Militarily, the operation was largely successful. Politically, it was a disaster.

Egypt blocked the canal by sinking ships. The international community reacted with immediate and severe condemnation. U.S. President Dwight D. Eisenhower, furious at the deception, threatened Britain with economic sanctions and a run on the pound. At the same time, the Soviet Union threatened intervention, raising the specter of a wider war within the broader context of the Cold War.

The United Nations deployed its first-ever peacekeeping force. By March 1957, foreign troops withdrew, and the canal reopened under Egyptian control.
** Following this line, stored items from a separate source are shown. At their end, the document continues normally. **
Calculated properties

PET-OMAD-S (machine-learned potential) run on BeZnS2 [Pmc21], (010) surface, 18.8 Å film finished: specific surface energy = 0.57 J/m²
HSE run on monoclinic RhTa (001) surface [No. 10], 11.3 Å film (remark: doubtful: it includes the strain energy of another functional's geometry) finished: specific surface energy = 2.34 J/m²
r²SCAN run on hexagonal AlCuNiZr (112̄0) surface [No. 187], 6.2 Å film finished: specific surface energy = 2.05 J/m²
GGA-PBEsol run on tetragonal ordered Ta₀.₅Nb₀.₅Se₄ (100) surface [No. 89], 5.9 Å film finished: specific surface energy = 0.18 J/m²
r²SCAN run on tetragonal GaSrBa₂ (110) surface [No. 123], 8.7 Å film finished: specific surface energy = 0.41 J/m²
HSE run on SnGeO4 [Pmmm], (100) surface, 7.6 Å film finished: specific surface energy = 1.85 J/m²
r²SCAN run on ScRuIn [P-62m], (10-10) surface, 17.5 Å film finished: specific surface energy = 1.44 J/m²
r²SCAN run on Hf5Ru4In [P4/mmm], (101) surface, 9.4 Å film finished: specific surface energy = 2.48 J/m²
rMS-RPBEl run on tetragonal SnNbHf (100) surface [No. 139], 4.0 Å film (remark: doubtful: it includes the strain energy of another functional's geometry) finished: specific surface energy = 1.91 J/m²
MACE-MPA-0 (machine-learned potential) run on tetragonal Al₅Rh₄Ta (110) surface [No. 123], 4.2 Å film finished: specific surface energy = 1.90 J/m²
GGA-PBEsol run on In2AlAs2Sb [Cm], (010) surface, 10.8 Å film finished: specific surface energy = 0.54 J/m²
PET-MAD-S 1.6 (machine-learned potential) run on tetragonal Bi₄SnSc₅ (110) surface [No. 87], 13.2 Å film finished: specific surface energy = 0.80 J/m²
GGA-PBEsol run on tetragonal NiPt₃Fe₂ (101) surface [No. 123], 10.4 Å film finished: specific surface energy = 2.41 J/m²
SevenNet-l3i5 (machine-learned potential) run on tetragonal MgNaSb (101) surface [No. 129], 11.8 Å film finished: specific surface energy = 0.50 J/m²
HISS run on Na3ScF6 [P21/c], (001) surface, 16.2 Å film (remark: doubtful: it includes the strain energy of another functional's geometry) finished: specific surface energy = 0.41 J/m²
r²SCAN run on In2GaAs2Sb [I-4m2], (100) surface, 8.6 Å film finished: specific surface energy = 0.50 J/m²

The outcome was decisive. Nasser emerged as a hero of Arab nationalism, and the crisis marked the end of British and French imperial dominance in the Middle East.

Now consider the present.

In this scenario, it’s not Suez but the Strait of Hormuz. Egypt is replaced by Iran. And instead of Britain and France acting alongside Israel, it is the United States. Russia, in turn, plays a role analogous to the Soviet Union. The United Nations, this time, appears diminished—unable to exert meaningful influence.

In 1956, the United States acted as a restraining force on its allies. Today, it is a principal actor. Bahrain, United Arab Emirates, Kuwait, and Qatar are sovereign, wealthy, and deeply integrated into global markets with everything at stake.

Imagine the outcome.

Iran establishes a de facto toll system in the Strait, allowing passage to its own vessels and those willing to pay. After a period of escalation, the United States—seeking to avoid a wider war—unilaterally ends hostilities.
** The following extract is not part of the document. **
We ran BEEF-vdW on PbSnRh10 (Cmmm) ((2,2) superlattice) and found that its density of states within about 0.4 eV of the Fermi energy is 1.278 states/eV per atom.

Calculated properties

When Au3MnMg2Sb3 [I-4m2] is calculated with r²SCAN+DMFT at 600 K with a fixed double counting, paramagnetic, with an assumed rate for phonons (remark: sensitive to the assumed scattering), the Seebeck coefficient at 600 K by DMFT is 73 μV/K.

Iran then declares the toll permanent, framing it as both sovereign right and reparations for wartime damage.

What do the Gulf states do?

Publicly, they would reject it outright. Freedom of navigation is not an abstract principle for them; it is the foundation of their economic survival. Accepting such a regime would signal weakness and erode sovereignty.

My guess is they would comply, quietly, to keep oil and gas flowing—especially Qatar, whose exports depend heavily on that passage. The result would be a dual reality: formal opposition paired with practical accommodation.

More significantly, they would begin to rebalance their strategic relationships.

If the United States proves unwilling or unable to guarantee open passage, confidence in its security umbrella weakens. That doesn’t mean abandonment—but it does mean diversification. Ties with China and Russia deepen, not as replacements, but as hedges.

And perhaps most quietly, they would explore accommodation with Iran itself.

If Iran emerges from such a confrontation appearing resilient—or even victorious—the incentive shifts toward de-escalation. Diplomatic channels reopen. A tacit equilibrium forms.

Because for these states, the priority is not ideological victory. It is survival.

This is where the historical rhyme is strongest.

In 1956, Britain and France achieved their military objectives but suffered a lasting political defeat. Nasser, despite battlefield setbacks, emerged stronger.

In this scenario, Iran would not need a decisive military victory to claim success. Endurance alone—combined with the perception of having stood up to the United States—could be enough.

And that perception would reshape the region, and in the process power relationships around the world.